A Houston drug dealer who turned party drugs into Tennessee property is headed to federal prison for two decades. On April 3, 2026, a judge ordered 33-year-old Cyrus Boujabadi to serve 240 months behind bars after he admitted running a multiyear distribution ring that moved MDMA and other drugs and funneled the profits into real estate. The sentence also includes five years of supervised release and a $5,000 fine.

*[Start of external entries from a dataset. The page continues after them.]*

Calculated properties

monoclinic Sb₃AsS₂Se₄ (No. 8) | r2SCAN+D3(BJ) (remark: doubtful: the cell and its end members may not have kept one structure) | enthalpy of mixing ΔH_mix from the R-3m end members Sb₂SSe₂ and As₂SSe₂ 8.505 meV/atom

Computed values

Q: What does HSE06 on r²SCAN geometries give for a Zn atom (neighbours O at 1.92, 1.99, 1.99 and 2.11 Å; H at 1.88 Å; nearest metal Zn at 2.78 Å; 1.88 Å from the defect) at interstitial H (charge 0; as H on metal; nearest metals Zn at 1.8 Å, Zn at 1.9 Å, In at 2.5 Å, Ga at 2.8 Å and Zn at 3.4 Å) in amorphous InGaZnO4 (cooled at 3 K/ps) (remark: a learned potential made the glass; the structure isn't a minimum in HSE06; the isotropic part lacks core polarization; this form is never the stable one in HSE06)?
A: The contact hyperfine coupling to the Zn-67 nucleus is -41.2 MHz, the smallest-magnitude principal component of the zinc-67 hyperfine interaction is -29.4 MHz, the principal ⁶⁷Zn HFCC (middle in magnitude) is -42.5 MHz and the largest-magnitude principal value of the ⁶⁷Zn hyperfine tensor is -51.7 MHz.

Task: estimate the r2SCAN result for a Zn atom (neighbours O at 1.89, 1.95, 1.97 and 1.99 Å; nearest metal In at 2.88 Å; 6.0 Å from the defect) at an O vacancy holding one H (charge 0; as H on metal; the missing O was bonded to 1 Ga and 3 Zn; nearest metals Zn at 1.5 Å, Ga at 2.1 Å, Zn at 2.6 Å, Zn at 3.1 Å and Ga at 3.2 Å) in amorphous In-Ga-Zn oxide (In:Ga:Zn = 1:3:6) (remark: not checked against measurements; a learned potential made the glass; the isotropic part lacks core polarization; this form is never the stable one in HSE06).
Answer: contact hyperfine coupling to the Zn-67 nucleus 10.0 MHz, smallest-magnitude principal component of the zinc-67 hyperfine interaction 9.0 MHz, principal ⁶⁷Zn HFCC (middle in magnitude) 9.3 MHz and largest-magnitude principal value of the ⁶⁷Zn hyperfine tensor 11.5 MHz

Q: What does LAK on r²SCAN geometries give for a Zn atom (neighbours O at 1.96, 1.97, 2.14, 2.14 and 2.15 Å; nearest metal Zn at 2.85 Å; 4.08 Å from the defect) at interstitial H (charge 0; as H on metal; nearest metals Zn at 1.7 Å, Zn at 1.7 Å, In at 3.0 Å, Ga at 3.3 Å and Zn at 3.7 Å) in amorphous In-Ga-Zn-O (In:Ga:Zn = 5:1:6) (remark: a learned potential made the glass; the structure isn't a minimum in HSE06; the isotropic part lacks core polarization; this form is never the stable one in HSE06)?
A: The contact hyperfine coupling to the Zn-67 nucleus is -12.9 MHz, the smallest-magnitude principal component of the zinc-67 hyperfine interaction is -9.8 MHz, the principal ⁶⁷Zn HFCC (middle in magnitude) is -12.3 MHz and the largest-magnitude principal value of the ⁶⁷Zn hyperfine tensor is -16.6 MHz.

Q: What does LAK on r²SCAN geometries give for a Zn atom (neighbours O at 1.87, 1.96, 2.02 and 2.05 Å; nearest metal Zn at 2.76 Å; 4.53 Å from the defect) at an O vacancy (charge +1; the missing O was bonded to 1 Ga and 3 Zn; nearest metals Zn at 1.6 Å, Zn at 1.9 Å, Zn at 2.2 Å, Ga at 3.2 Å and Zn at 3.2 Å) in a-GaZnO (Ga:Zn = 1:2) (remark: not checked against measurements; a learned potential made the glass; the isotropic part lacks core polarization; this form is never the stable one in HSE06)?
A: The contact hyperfine coupling to the Zn-67 nucleus is 19.8 MHz, the smallest-magnitude principal component of the zinc-67 hyperfine interaction is 18.9 MHz, the principal ⁶⁷Zn HFCC (middle in magnitude) is 19.2 MHz and the largest-magnitude principal value of the ⁶⁷Zn hyperfine tensor is 21.2 MHz.

Task: estimate the HSE06 on r²SCAN geometries result for a Zn atom (neighbours O at 1.88, 1.92, 1.99 and 2.20 Å; nearest metal Zn at 2.62 Å; 4.67 Å from the defect) at an O vacancy (charge +1; the missing O was bonded to 5 Zn; nearest metals Zn at 2.2 Å, Zn at 2.2 Å, Zn at 2.3 Å, Zn at 2.4 Å and Zn at 2.7 Å) in a-GaZnO (Ga:Zn = 1:5) (remark: not checked against measurements; a learned potential made the glass; it may ionize in a larger cell; the isotropic part lacks core polarization; this form is never the stable one in HSE06).
Answer: contact hyperfine coupling to the Zn-67 nucleus 12.4 MHz, smallest-magnitude principal component of the zinc-67 hyperfine interaction 11.5 MHz, principal ⁶⁷Zn HFCC (middle in magnitude) 11.8 MHz and largest-magnitude principal value of the ⁶⁷Zn hyperfine tensor 13.8 MHz

Task: estimate the r2SCAN result for a Zn atom (neighbours O at 1.97, 2.02, 2.03 and 2.03 Å; nearest metal Zn at 2.69 Å; 5.11 Å from the defect) at an O vacancy (charge +1; the missing O was bonded to 1 In and 3 Zn; nearest metals Zn at 1.9 Å, Zn at 2.0 Å, Zn at 2.1 Å, In at 2.2 Å and Zn at 3.1 Å) in a-InZnO (In:Zn = 1:3) (remark: not checked against measurements; a learned potential made the glass; it may ionize in a larger cell; the isotropic part lacks core polarization; this form is never the stable one in HSE06).
Answer: contact hyperfine coupling to the Zn-67 nucleus 10.6 MHz, smallest-magnitude principal component of the zinc-67 hyperfine interaction 10.1 MHz, principal ⁶⁷Zn HFCC (middle in magnitude) 10.3 MHz and largest-magnitude principal value of the ⁶⁷Zn hyperfine tensor 11.5 MHz

Q: What does HSE06 on r²SCAN geometries give for a Zn atom (neighbours O at 1.93, 2.01, 2.05 and 2.06 Å; H at 1.73 Å; nearest metal Zn at 2.97 Å; 1.73 Å from the defect) at interstitial H (charge 0; as H on metal; nearest metals Zn at 1.7 Å, Zn at 2.0 Å, Ga at 3.0 Å, Ga at 3.1 Å and Ga at 3.1 Å) in a-GaZnO (Ga:Zn = 1:1) (remark: a learned potential made the glass; the isotropic part lacks core polarization; this form is never the stable one in HSE06)?
A: The contact hyperfine coupling to the Zn-67 nucleus is -9.2 MHz, the smallest-magnitude principal component of the zinc-67 hyperfine interaction is -10.7 MHz, the principal ⁶⁷Zn HFCC (middle in magnitude) is 11.8 MHz and the largest-magnitude principal value of the ⁶⁷Zn hyperfine tensor is -28.6 MHz.

Task: estimate the LAK on r²SCAN geometries result for a Zn atom (neighbours O at 1.93, 1.98, 2.09 and 2.25 Å; nearest metal Zn at 2.87 Å; 1.9 Å from the defect) at an O vacancy (charge +1; the missing O was bonded to 1 In and 2 Zn; nearest metals Zn at 1.9 Å, In at 2.0 Å, Zn at 2.4 Å, Zn at 2.8 Å and In at 3.4 Å) in amorphous In-Ga-Zn-O (In:Ga:Zn = 1:1:2) (remark: not checked against measurements; a learned potential made the glass; the isotropic part lacks core polarization; this form is never the stable one in HSE06).
Answer: contact hyperfine coupling to the Zn-67 nucleus 55.6 MHz, smallest-magnitude principal component of the zinc-67 hyperfine interaction 47.7 MHz, principal ⁶⁷Zn HFCC (middle in magnitude) 52.4 MHz and largest-magnitude principal value of the ⁶⁷Zn hyperfine tensor 66.6 MHz

Q: What does LAK on r²SCAN geometries give for a Zn atom (neighbours O at 1.91, 1.99, 2.04 and 2.15 Å; H at 1.71 Å; nearest metal Ga at 2.98 Å; 1.71 Å from the defect) at interstitial H (charge 0; as H on metal; nearest metals Zn at 1.7 Å, Zn at 1.9 Å, Zn at 2.7 Å, In at 2.8 Å and Zn at 2.8 Å) in amorphous In-Ga-Zn-O (In:Ga:Zn = 1:3:2) (remark: a learned potential made the glass; the isotropic part lacks core polarization; this form is never the stable one in HSE06)?
A: The contact hyperfine coupling to the Zn-67 nucleus is -4.8 MHz, the smallest-magnitude principal component of the zinc-67 hyperfine interaction is -13.5 MHz, the principal ⁶⁷Zn HFCC (middle in magnitude) is 17.6 MHz and the largest-magnitude principal value of the ⁶⁷Zn hyperfine tensor is -18.6 MHz.

Q: What does LAK on r²SCAN geometries give for a Zn atom (neighbours O at 1.97, 2.04 and 2.06 Å; nearest metal Zn at 2.74 Å; 1.7 Å from the defect) with the most spin in its sphere at an O vacancy (charge +1; the missing O was bonded to 1 In and 3 Zn; nearest metals Zn at 1.7 Å, Zn at 1.7 Å, Zn at 1.9 Å, In at 2.4 Å and Ga at 3.6 Å) in amorphous In-Ga-Zn-O (In:Ga:Zn = 1:1:4) (remark: not checked against measurements; a learned potential made the glass; the isotropic part lacks core polarization; this form is never the stable one in HSE06)?
A: The contact hyperfine coupling to the Zn-67 nucleus is 287 MHz, the smallest-magnitude principal component of the zinc-67 hyperfine interaction is 278 MHz, the principal ⁶⁷Zn HFCC (middle in magnitude) is 279 MHz and the largest-magnitude principal value of the ⁶⁷Zn hyperfine tensor is 303 MHz.

Task: estimate the r2SCAN result for a Zn atom (neighbours O at 1.96, 1.98, 2.11 and 2.15 Å; nearest metal Ga at 3.11 Å; 2.25 Å from the defect) at an O vacancy (charge +1; the missing O was bonded to 1 In, 1 Ga and 1 Zn; nearest metals In at 1.9 Å, Zn at 2.3 Å, Ga at 2.6 Å, In at 3.0 Å and In at 3.2 Å) in amorphous In-Ga-Zn-O (In:Ga:Zn = 2:3:1) (remark: not checked against measurements; a learned potential made the glass; the isotropic part lacks core polarization; this form is never the stable one in HSE06).
Answer: contact hyperfine coupling to the Zn-67 nucleus 10.5 MHz, smallest-magnitude principal component of the zinc-67 hyperfine interaction 9.1 MHz, principal ⁶⁷Zn HFCC (middle in magnitude) 10.1 MHz and largest-magnitude principal value of the ⁶⁷Zn hyperfine tensor 12.3 MHz

Q: What does LAK on r²SCAN geometries give for a Zn atom (neighbours O at 1.88, 1.90 and 2.05 Å; nearest metal In at 2.90 Å; 1.92 Å from the defect) at an O vacancy holding one H (charge 0; as H on metal; the missing O was bonded to 2 In, 1 Ga and 1 Zn; nearest metals Zn at 1.9 Å, In at 1.9 Å, Zn at 2.7 Å, In at 2.7 Å and In at 3.5 Å) in amorphous In-Ga-Zn-O (In:Ga:Zn = 4:1:1) (remark: not checked against measurements; a learned potential made the glass; it may ionize in a larger cell; the isotropic part lacks core polarization; this form is never the stable one in HSE06)?
A: The contact hyperfine coupling to the Zn-67 nucleus is 216 MHz, the smallest-magnitude principal component of the zinc-67 hyperfine interaction is 203 MHz, the principal ⁶⁷Zn HFCC (middle in magnitude) is 208 MHz and the largest-magnitude principal value of the ⁶⁷Zn hyperfine tensor is 236 MHz.

Q: What does LAK on r²SCAN geometries give for a Zn atom (neighbours O at 1.90, 1.97, 1.98 and 2.01 Å; nearest metal Ga at 3.07 Å; 4.41 Å from the defect) at an O vacancy (charge +1; the missing O was bonded to 2 Ga and 1 Zn; nearest metals Ga at 1.6 Å, Zn at 2.0 Å, Ga at 2.5 Å, Zn at 2.9 Å and Ga at 3.1 Å) in amorphous Ga-Zn oxide (Ga:Zn = 2:1) (remark: not checked against measurements; a learned potential made the glass; the isotropic part lacks core polarization; this form is never the stable one in HSE06)?
A: The contact hyperfine coupling to the Zn-67 nucleus is 12.6 MHz, the smallest-magnitude principal component of the zinc-67 hyperfine interaction is 12.0 MHz, the principal ⁶⁷Zn HFCC (middle in magnitude) is 12.3 MHz and the largest-magnitude principal value of the ⁶⁷Zn hyperfine tensor is 13.6 MHz.

Task: estimate the r2SCAN result for a Zn atom (neighbours O at 1.90, 1.94 and 2.09 Å; H at 1.70 Å; nearest metal In at 3.04 Å; 1.7 Å from the defect) at an O vacancy holding one H (charge 0; as H on metal; the missing O was bonded to 2 In and 1 Zn; nearest metals Zn at 1.8 Å, In at 2.1 Å, In at 2.3 Å, In at 3.4 Å and Zn at 3.4 Å) in amorphous In-Ga-Zn-O (In:Ga:Zn = 2:1:3) (remark: not checked against measurements; a learned potential made the glass; it may ionize in a larger cell; the isotropic part lacks core polarization; this form is never the stable one in HSE06).
Answer: contact hyperfine coupling to the Zn-67 nucleus 44.4 MHz, smallest-magnitude principal component of the zinc-67 hyperfine interaction 41.4 MHz, principal ⁶⁷Zn HFCC (middle in magnitude) 42.4 MHz and largest-magnitude principal value of the ⁶⁷Zn hyperfine tensor 49.5 MHz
Simulation summary

| Compound | Symmetry | Functional | Remark | K0 [GPa] |
|---|---|---|---|---|
| V2Ru3Zn | P4/mmm, no. 123 | PBEsol | - | 246 |
| In5NSb4 | I-4, no. 82 | PBEsol | - | 53 |
| LaCuGa2 | R-3m, no. 166 | PET-OMAD-S (machine-learned potential) | - | 73 |
| Zn4CdS2Te3 | Cm, no. 8 | PBEsol | - | 56 |
| TiHf2S4Se2 | P-3m1 | r2SCAN+rVV10 | - | 38 |
| ScHfW4 | F-43m | PET-OMAD-S (machine-learned potential) | - | 201 |
| Mn2Fe2PdNi | P2/m, no. 10 | MACE-MPA-0 (machine-learned potential) | - | 100 |
| VW3CN3 | Amm2 | PBEsol | - | 390 |
| RaCd2As2 | P-3m1 | PET-MAD-S 1.6 (machine-learned potential) | - | 45 |
| Bi4Se4I3Cl | Cm, no. 8 | rVV10 | - | 24 |
| ZrMnAu4 | C2/m | HSE06 | - | 134 |
| LaNi4Zn | Cmmm, no. 65 | HSE06 | - | 126 |
| YTi2Rh3 | P4/mmm, no. 123 | PET-OMat-S (machine-learned potential) | - | 139 |
| Ag2Ni5 | I4/mmm, no. 139 | MACE-MPA-0 (machine-learned potential) | - | 150 |
| NaAgTe | F-43m, no. 216 | SevenNet-0 (machine-learned potential) | - | 31 |
| Cr5W | C2/m, no. 12 | PBEsol | - | 285 |
| FePtP | P4/nmm | PBEsol | - | 224 |
| Ga7NP3As3 | R3m, no. 160 | PET-OMat-S (machine-learned potential) | - | 71 |
| LaNi2Si2 | I4/mmm, no. 139 | PBEsol | - | 132 |
| TaVGe2Si2 | Amm2 | PBEsol | - | 169 |
| MgCdV2O7 | C2 | PBEsol | - | 95 |
| CsRbK2I4 | P2/m, no. 10 | PBEsol | - | 11 |
| LiHfPtGa | F-43m, no. 216 | PBEsol | - | 150 |
| Na5CuO2Te | P4/mmm, no. 123 | PBEsol | - | 34 |
| TeAsCl | P3m1, no. 156 | BEEF-vdW | - | 17 |
| BaAuZnGe2 | I4mm, no. 107 | PBEsol | - | 70 |
| CaHfN2 | I-42d, no. 122 | MACE-MPA-0+D3(BJ) (machine-learned potential) | doubtful: it relaxed to a cell whose proportions differ from the given one's by over 8% | 119 |
| Al5NP3As | R3m, no. 160 | PBEsol | - | 91 |
| VTiWSi6 | P2, no. 3 | PBEsol | - | 191 |
| Cs4Zn2SnSi | Amm2, no. 38 | HISS | - | 13 |
| Ag2CdGeS2Se2 | Fmm2, no. 42 | SevenNet-l3i5 (machine-learned potential) | - | 48 |
| NaCaBi | F-43m, no. 216 | PET-OMat-S+D3(BJ) (machine-learned potential) | - | 25 |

{"compound": "Sn3Mg3Se5Te", "space_group": "P3m1", "method": "HSE", "electron effective mass [m_0]": 0.60}
{"compound": "HfPb2GeO8", "space_group": "Cmm2", "method": "GGA-PBEsol", "remark": "doubtful: the gap is so narrow that the bands may be inverted", "electron effective mass [m_0]": 0.17}
{"compound": "BaLi2SiTe3Se", "space_group": "Cm", "method": "vdW-DF2", "electron effective mass [m_0]": 0.40}
{"compound": "B5N4P", "space_group": "I-4", "method": "r²SCAN", "remark": "doubtful", "electron effective mass [m_0]": 0.36}
{"compound": "TlInSeCl6", "space_group": "I-4", "method": "AM05", "electron effective mass [m_0]": 0.56}
{"compound": "cubic perovskite CsHgF3", "space_group": "Pm-3m", "method": "GGA-PBEsol", "electron effective mass [m_0]": 0.32}
{"compound": "K2MgSnS4", "space_group": "I-42m", "method": "GGA-PBEsol", "electron effective mass [m_0]": 0.37}
{"compound": "CsRb2LiF4", "space_group": "Imm2", "method": "r2SCAN+D3(BJ)", "electron effective mass [m_0]": 0.51}
{"compound": "BaB2SiSe6", "space_group": "P1", "method": "r²SCAN", "electron effective mass [m_0]": 0.52}
{"compound": "SrScS2Cl", "space_group": "C2/m", "method": "r²SCAN", "electron effective mass [m_0]": 0.74}
{"compound": "MgLu2GeO6", "space_group": "R-3", "method": "GGA-PBEsol", "electron effective mass [m_0]": 0.37}
{"compound": "CuZnHgBS4", "space_group": "I-4", "method": "LDA", "electron effective mass [m_0]": 0.17}
{"compound": "CdMg2S2Se", "space_group": "R3m", "method": "r²SCAN", "electron effective mass [m_0]": 0.21}
{"compound": "CsNa2SbO4", "space_group": "I-42m", "method": "r2SCAN+D3(BJ)", "electron effective mass [m_0]": 0.46}
{"compound": "ordered Mg0.4Zn0.6Se0.6Te0.4", "space_group": "R3m", "method": "vdW-DF3-opt2", "electron effective mass [m_0]": 0.11}
{"compound": "Sc2SnSeS3", "space_group": "Cm", "method": "r²SCAN", "electron effective mass [m_0]": 0.45}
{"compound": "LiScAuGa", "space_group": "F-43m", "method": "TASK", "electron effective mass [m_0]": 0.85}
{"compound": "BaGa2H6", "space_group": "R3m", "method": "GAM", "remark": "doubtful", "electron effective mass [m_0]": 1.32}
{"compound": "LiAlC2O6", "space_group": "R-3", "method": "GGA-PBEsol", "electron effective mass [m_0]": 1.09}
{"compound": "B7N2P4As", "space_group": "R3m", "method": "OFR2", "electron effective mass [m_0]": 0.31}
{"compound": "MgCu2SiS2Te2", "space_group": "C2", "method": "EV93", "electron effective mass [m_0]": 0.24}
{"compound": "NaKS", "space_group": "P4/nmm", "method": "mBEEF", "electron effective mass [m_0]": 0.35}
{"compound": "CuNb2O6", "space_group": "P-1", "method": "vdW-DF-cx+U", "remark": "not the ground state; doubtful", "electron effective mass [m_0]": 2.60}
{"compound": "KSbSe2", "space_group": "R-3m", "method": "r²SCAN", "electron effective mass [m_0]": 0.20}
{"compound": "SrYAgSe3", "space_group": "Cmcm", "method": "r2SCAN+rVV10", "electron effective mass [m_0]": 0.70}
{"compound": "LaSb2O4Br", "space_group": "P4/mmm", "method": "vdW-DF-cx", "electron effective mass [m_0]": 0.23}
{"compound": "Mg3BeSe4", "space_group": "P-43m", "method": "r²SCAN", "electron effective mass [m_0]": 0.22}
{"compound": "InGaAlN3", "space_group": "Cmc21", "method": "GGA-PBEsol", "electron effective mass [m_0]": 0.17}
{"compound": "Cs4Cd2SnSi", "space_group": "Amm2", "method": "LDA", "remark": "doubtful: the gap is so narrow that the bands may be inverted", "electron effective mass [m_0]": 0.35}
{"compound": "In3AlGaSb5", "space_group": "Cm", "method": "r2SCAN+D3(BJ)-ATM", "electron effective mass [m_0]": 0.03}
{"compound": "ordered In0.25Al0.75As0.75Sb0.25", "space_group": "P3m1", "method": "BEEF-vdW", "remark": "doubtful: the gap is so narrow that the bands may be inverted", "electron effective mass [m_0]": 0.05}
{"compound": "Cs4Ag2CuAuTe4", "space_group": "Imm2", "method": "HSE", "electron effective mass [m_0]": 0.09}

Boujabadi pleaded guilty on June 6, 2025, to possessing MDMA with intent to distribute and to engaging in a monetary transaction in criminally derived property, according to the U.S. Attorney’s Office for the Southern District of Texas. U.S. District Judge Ewing Werlein Jr. handed down the 240 month prison term after hearing evidence that Boujabadi organized the operation from the top and used couriers to keep his hands off the product and away from investigators. The judge also ordered the five year term of supervised release and imposed the $5,000 fine, according to federal prosecutors.

The case briefly moved from the streets of Houston to the halls of the federal appeals court in 2024, when Boujabadi challenged his pretrial detention. The Fifth Circuit turned him down and noted he was facing multiple drug and money laundering counts, according to the court record. Justia reports that the opinion summarized the case history and upheld the district court’s detention order.

How investigators say the operation worked

Prosecutors say the conspiracy stretched from about January 2019 through July 2023 and was not limited to a single drug. According to the U.S. Attorney’s Office for the Southern District of Texas, the operation involved MDMA, methamphetamine, cocaine, marijuana, psilocybin and DMT.

Boujabadi coordinated deals through a messaging application, prosecutors say, directing deliveries and arranging payment through both cash and electronic transfers. During a search of his residence, agents seized meth, MDMA tablets, Xanax, THC products, psilocybin mushrooms, packaging materials, cash and cryptocurrency, according to federal authorities.

Investigators also traced drug proceeds into bricks and mortar. Prosecutors say Boujabadi used the illicit profits to purchase multiple properties in Tennessee, which have since been forfeited as part of the case.

Legal fallout and what’s next

Assistant U.S. Attorneys Casey N. MacDonald and Anibal J. Alaniz led the prosecution, while Tyler Foster and Elizabeth Wyman handled the forfeiture issues, according to court filings and federal prosecutors.

After Boujabadi finishes his prison time, he will be on the hook for that five year term of supervised release. Under federal rules, supervision will be overseen by U.S. Probation and comes with conditions that can be enforced with more prison time if they are violated, as outlined by the U.S. Sentencing Commission.